EXTRACT PROVIDED:
((

The British Empire began colonization of Australia by using the land to house a large portion of English prisoners. From 1788 to 1823, the Colony of New South Wales was officially a penal colony comprised mainly of convicts, marines and the wives of the marines. When the last boat transported people to the colony there were a total of 162,000 convicts. In addition to male convicts, twenty percent of the female convict population was also transported to the island. Most of the convicts who were sent had been convicted of theft, which carried an aggressive sentence of seven years in prison – compound larceny (which amounts to stealing in the amount of more than $50) carried a sentence of death by hanging.

The purpose of transporting prisoners was not simply to isolate them from mainstream society. A main reason that transport was initiated was to deal with increased poverty and the growing number of convicted criminals. An additional benefit of transportation was to use them for economic advancement and development of the post. Prisoners were required to work on a variety of projects which provided the infrastructure for the new nation. When most prisoners had served their term, they chose to stay in the colony. Many went on to assume leadership positions in the satellite government.Previous to British control, the island was inhabited by a group of aboriginal people. When colonial forces arrived, they made unequal treaties and pushed these people off of the most desirable land. Recent efforts to restore land to aborigines and include the population in decision-making have been marginal.

Australia remains connected to the United Kingdom despite its status as a completely independent nation. While it has been under self-rule since the mid 1800’s, it remained under the British crown (primarily of its own request) until as recently as 1986 when it finally gained complete independence. British colonies in India began as ports on the trade route to Asia controlled by the British East India Company. The people of India had become accustomed to domination as they had experienced conquering forces of many different empires throughout the past several hundred years. As British imperial power over the area grew, the British began to use India as a supplier of raw materials and a market over which they had exclusive domain. As dissent and rebellion grew in the colony, the British government stepped in and assumed direct control over the colony.

Interest in India centered less on populating the land and more on controlling the economic market and employing cheap labor. While the British had seen India as a culturally advanced society for many years, this changed to a more ethnocentric view of Indians as uncivilized at this time in order to advance their interests. The British forced the manufacturing endeavors of Indians to shut-down and then employed the people from these businesses in their own factories. They forced remaining Indian cottage industries to purchase raw materials only from the British trading companies, and to sell products back only to the British. They further controlled this market by selling raw materials at high costs and buying back the products at 25% below the actual market price.

))

WHAT THIS TASK INVOLVES: From the text on British colonization of Australia and India, list every group that is said to have mainly made up the Colony of New South Wales from 1788 to 1823.

DATASET EXCERPT:

((

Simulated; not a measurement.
{"material": "amorphous B₃₉Al₃₄Si₂₇ oxide", "family": "silicate glasses and oxynitrides", "design": {"base": "Al", "second": "B", "second_percent": 39, "third": "Si", "third_percent": 27, "fourth": null, "fourth_percent": 0, "nitrogen": 0}, "nominal_atomic_percent": {"Al": 12.9, "B": 14.8, "O": 62.05, "Si": 10.25}, "method": "One cell of this glass, which learned potentials quenched from the melt and DFT then relaxed. One cell's values scatter about the glass's. Springs kept the hot anions from pairing. So fast a quench leaves more disorder than a real glass has, and the composition may really crystallise or unmix. VASP then calculated the cells in r²SCAN+rVV10 at one k-point, without spin. A cell counts as relaxed if no force is over 0.15 eV/Å. A learned potential proposes how the ions follow a strain or a field, and directions in which it slides are pinned. That can leave one cell's modulus a fifth too high. The moduli are Voigt's averages, an upper bound. Neighbours are counted within 1.32 times the cation's usual distance to its three nearest anions, and their means are over the cations. The mean bond length averages each kind of bond's median. The formation energy is from the elements' crystals and molecules, whose runs had their own cutoff and k-meshes, with no correction. The electrons' responses are plain r²SCAN's. The spectrum is of independent electrons on a finer mesh, with the empty bands raised by HSE06's shift. Tauc's line is fitted where α is 30,000 to 200,000 per cm, and no gap is given where it ends well below the cells' lowest transitions. The index is at 633 nm, from ε∞ in a finite field, with that spectrum's dispersion.", "check_against_measurements": {"summary": "Against measurements on dense films and bulk glasses of oxides and oxynitrides, this method's mean error, and its root-mean-square error in a change, were: density 1% low and 5% (45 cases); Young's modulus 18% low and 21% (29 cases); index 1% high and 3% (34 cases); dielectric constant κ 3% low and 37% (76 cases); Tauc gap 13% low and 23% (31 cases, and 1 with no value). Over amorphous materials of all sorts, they were 1% high and 2% for 50 bond lengths, and 1% high and 13% for 53 coordination numbers. No formation energy or thermal conductivity was compared.", "properties": {"density": {"bar": "met", "least_change_taken_as_resolved": "12%"}, "Young's modulus": {"bar": "missed, with an error in a change of 21% (23% among films), against a bar of 11% and 64% for predicting no change", "least_change_taken_as_resolved": "26%"}, "refractive index": {"bar": "missed, with an error in a change of 4.1% among films, against a bar of 3.5% and 19% for predicting no change", "least_change_taken_as_resolved": "7%"}, "dielectric constant κ": {"bar": "missed, with an error in a change of 37% (45% among films), against a bar of 15% and 90% for predicting no change", "least_change_taken_as_resolved": "57%"}, "Tauc gap": {"bar": "missed, with an error in a change of 23%, against a bar of 9% and 39% for predicting no change", "least_change_taken_as_resolved": "26%"}, "mean bond length": {"bar": "missed, with an error in a change of 2.7% among films, against a bar of 2% and 22% for predicting no change", "least_change_taken_as_resolved": "4%"}, "mean coordination number": {"bar": "missed, with an error in a change of 13% (15% among films), against a bar of 10% and 69% for predicting no change", "least_change_taken_as_resolved": "17%"}}}, "atoms_in_the_cell": {"Al": 13, "B": 15, "O": 62, "Si": 10}, "density_g_per_cm3": 2.14, "youngs_modulus_gpa": 62.715, "mean_coordination": 3.684, "mean_bond_length_angstrom": 1.594, "formation_energy_ev_per_atom": -2.843, "bulk_modulus_gpa": 43.292, "shear_modulus_gpa": 24.915, "failures": [], "structure_from_the_learned_potential": {"cubic_cell_side_angstrom": 11.154, "positions_angstrom": {"Al": [[6.812, 3.996, 3.041], [7.853, 9.457, 4.213], [2.493, 1.366, 8.106], [10.827, 4.29, 5.516], [0.193, 5.443, 8.605], [5.274, 10.035, 3.764], [9.566, 3.148, 9.888], [4.665, 4.998, 5.922], [2.646, 10.584, 3.459], [2.956, 6.706, 1.762], [10.534, 7.321, 6.309], [6.741, 7.988, 0.526], [10.571, 5.543, 0.698]], "B": [[6.376, 7.288, 4.887], [8.385, 5.805, 5.295], [1.111, 8.293, 8.19], [4.113, 11.051, 6.135], [10.322, 9.636, 8.641], [7.057, 4.286, 5.772], [0.462, 1.155, 3.005], [0.451, 3.127, 7.98], [1.731, 5.944, 10.4], [5.588, 9.752, 7.81], [9.892, 1.887, 4.599], [8.055, 4.422, 0.679], [9.543, 9.401, 10.979], [4.067, 4.67, 3.338], [1.217, 7.957, 3.945]], "O": [[0.008, 1.498, 4.249], [5.275, 4.739, 2.777], [8.546, 8.574, 0.383], [2.956, 5.009, 2.458], [3.948, 10.683, 4.76], [4.118, 10.325, 2.399], [0.862, 1.916, 7.691], [3.834, 5.144, 7.389], [9.956, 10.463, 0.518], [8.183, 0.908, 1.642], [9.152, 8.093, 6.977], [6.191, 8.586, 4.314], [9.802, 5.822, 5.44], [5.223, 10.414, 6.653], [10.815, 1.328, 1.905], [1.837, 9.093, 3.624], [10.174, 8.996, 9.851], [9.032, 8.913, 3.089], [9.629, 5.768, 8.369], [0.428, 7.738, 4.987], [3.314, 9.485, 11.056], [8.162, 4.226, 1.981], [2.514, 6.461, 0.153], [2.1, 5.252, 9.255], [3.699, 4.483, 4.593], [4.685, 9.508, 8.801], [6.559, 2.299, 3.262], [0.312, 9.39, 7.926], [6.874, 4.48, 0.021], [1.55, 6.847, 3.011], [3.3, 0.761, 6.671], [7.649, 4.63, 4.548], [5.883, 9.461, 0.746], [9.3, 10.383, 8.141], [8.39, 3.458, 8.661], [7.37, 7.157, 1.943], [8.826, 1.156, 4.152], [0.897, 4.554, 4.36], [9.73, 2.982, 5.363], [5.815, 6.911, 10.757], [5.921, 3.726, 6.04], [9.568, 1.706, 10.75], [6.822, 10.827, 3.504], [4.137, 7.885, 1.918], [0.442, 4.268, 7.121], [7.746, 7.008, 4.934], [1.725, 0.71, 2.881], [0.516, 4.692, 1.712], [2.285, 8.43, 8.845], [3.176, 2.865, 8.696], [8.163, 10.12, 5.732], [4.629, 4.718, 9.882], [2.549, 11.128, 9.157], [0.617, 7.068, 7.691], [0.335, 6.051, 10.394], [10.065, 6.87, 1.664], [6.935, 5.679, 8.845], [9.286, 4.53, 11.105], [11.14, 3.594, 9.222], [7.847, 5.107, 6.603], [6.88, 9.304, 7.923], [5.42, 6.519, 5.366]], "Si": [[6.027, 5.451, 10.167], [8.249, 4.993, 8.238], [3.506, 4.414, 8.757], [1.33, 5.141, 2.991], [8.337, 9.471, 7.166], [7.589, 1.108, 3.126], [8.832, 7.818, 1.947], [4.344, 9.278, 1.115], [3.188, 9.708, 9.435], [9.637, 0.851, 0.925]]}}, "structure_relaxed_by_dft": {"cubic_cell_side_angstrom": 11.149, "positions_angstrom": {"Al": [[6.818, 4.002, 3.005], [7.826, 9.449, 4.236], [2.498, 1.364, 8.116], [10.834, 4.281, 5.519], [0.212, 5.448, 8.593], [5.246, 10.008, 3.784], [9.563, 3.17, 9.889], [4.658, 4.947, 5.888], [2.628, 10.582, 3.477], [2.972, 6.695, 1.764], [10.528, 7.304, 6.299], [6.742, 8.014, 0.535], [10.575, 5.579, 0.68]], "B": [[6.355, 7.252, 4.869], [8.384, 5.785, 5.28], [1.128, 8.287, 8.186], [4.104, 11.022, 6.159], [10.331, 9.627, 8.64], [7.072, 4.249, 5.755], [0.429, 1.154, 3.031], [0.46, 3.12, 7.979], [1.75, 5.965, 10.387], [5.592, 9.723, 7.839], [9.846, 1.892, 4.636], [8.059, 4.46, 0.657], [9.549, 9.405, 10.972], [4.084, 4.635, 3.309], [1.217, 7.944, 3.94]], "O": [[11.112, 1.481, 4.28], [5.288, 4.759, 2.741], [8.536, 8.603, 0.398], [2.956, 4.998, 2.451], [3.919, 10.648, 4.784], [4.093, 10.307, 2.42], [0.868, 1.905, 7.702], [3.816, 5.126, 7.344], [9.978, 10.479, 0.49], [8.168, 0.838, 1.659], [9.16, 8.103, 6.961], [6.171, 8.567, 4.323], [9.807, 5.811, 5.42], [5.2, 10.356, 6.673], [10.775, 1.349, 1.933], [1.828, 9.082, 3.604], [10.163, 8.973, 9.844], [9.016, 8.928, 3.111], [9.643, 5.777, 8.326], [0.436, 7.723, 4.991], [3.304, 9.474, 11.073], [8.176, 4.248, 1.959], [2.53, 6.472, 0.154], [2.108, 5.267, 9.236], [3.725, 4.373, 4.557], [4.698, 9.483, 8.841], [6.534, 2.308, 3.201], [0.331, 9.389, 7.934], [6.874, 4.529, 0.003], [1.561, 6.83, 3.013], [3.315, 0.765, 6.691], [7.653, 4.605, 4.523], [5.882, 9.48, 0.772], [9.305, 10.381, 8.147], [8.401, 3.468, 8.645], [7.364, 7.17, 1.95], [8.756, 1.197, 4.183], [0.893, 4.509, 4.337], [9.715, 2.984, 5.422], [5.841, 6.959, 10.715], [5.936, 3.704, 6.046], [9.521, 1.748, 10.778], [6.784, 10.817, 3.531], [4.166, 7.866, 1.922], [0.467, 4.268, 7.116], [7.732, 6.988, 4.93], [1.697, 0.71, 2.906], [0.511, 4.705, 1.686], [2.298, 8.413, 8.855], [3.17, 2.871, 8.698], [8.132, 10.133, 5.748], [4.637, 4.756, 9.839], [2.561, 11.116, 9.162], [0.629, 7.066, 7.677], [0.349, 6.073, 10.374], [10.067, 6.9, 1.655], [6.943, 5.692, 8.805], [9.288, 4.577, 11.069], [11.137, 3.605, 9.216], [7.859, 5.086, 6.579], [6.891, 9.29, 7.949], [5.394, 6.467, 5.321]], "Si": [[6.033, 5.491, 10.133], [8.259, 5.002, 8.211], [3.503, 4.422, 8.731], [1.328, 5.123, 2.977], [8.335, 9.474, 7.176], [7.55, 1.096, 3.125], [8.827, 7.838, 1.957], [4.341, 9.276, 1.132], [3.196, 9.694, 9.452], [9.621, 0.854, 0.934]]}}, "run_times": ["melt and quench on the learned potential PET-MAD-S 1.6 (with VASP's single points, to correct its pressure), 6 runs (100 to 103 atoms): 5,797 to 6,289 s each on 4 vCPUs (AMD EPYC).", "r²SCAN+rVV10 relaxation in VASP, 6 runs (100 to 103 atoms): 190 to 1,234 s each on 16 vCPUs (AMD EPYC, Intel Xeon).", "r²SCAN response to a field in VASP, 4 runs (100 to 103 atoms): 578 to 1,537 s each on 16 vCPUs (AMD EPYC, Intel Xeon).", "r²SCAN response to a field in VASP (again, by damped steps, as the Born charges had missed their sum rule) (100 atoms): 1,757 s on 16 vCPUs (AMD EPYC).", "r²SCAN+rVV10 force constants in VASP, 4 runs (100 to 103 atoms): 413 to 682 s each on 16 vCPUs (AMD EPYC).", "r²SCAN+rVV10 elastic constants in VASP, 6 runs (100 to 103 atoms): 541 to 1,231 s each on 16 vCPUs (AMD EPYC, Intel Xeon).", "HSE06 levels in VASP, 4 runs (100 to 103 atoms): 74 to 182 s each on 16 vCPUs (AMD EPYC, Intel Xeon).", "r²SCAN optical spectrum in VASP, 4 runs (100 to 103 atoms): 329 to 515 s each on 16 vCPUs (AMD EPYC, Intel Xeon)."]}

))

SOLVED PROBLEM:
- Convicts
- Marines
- The wives of the marines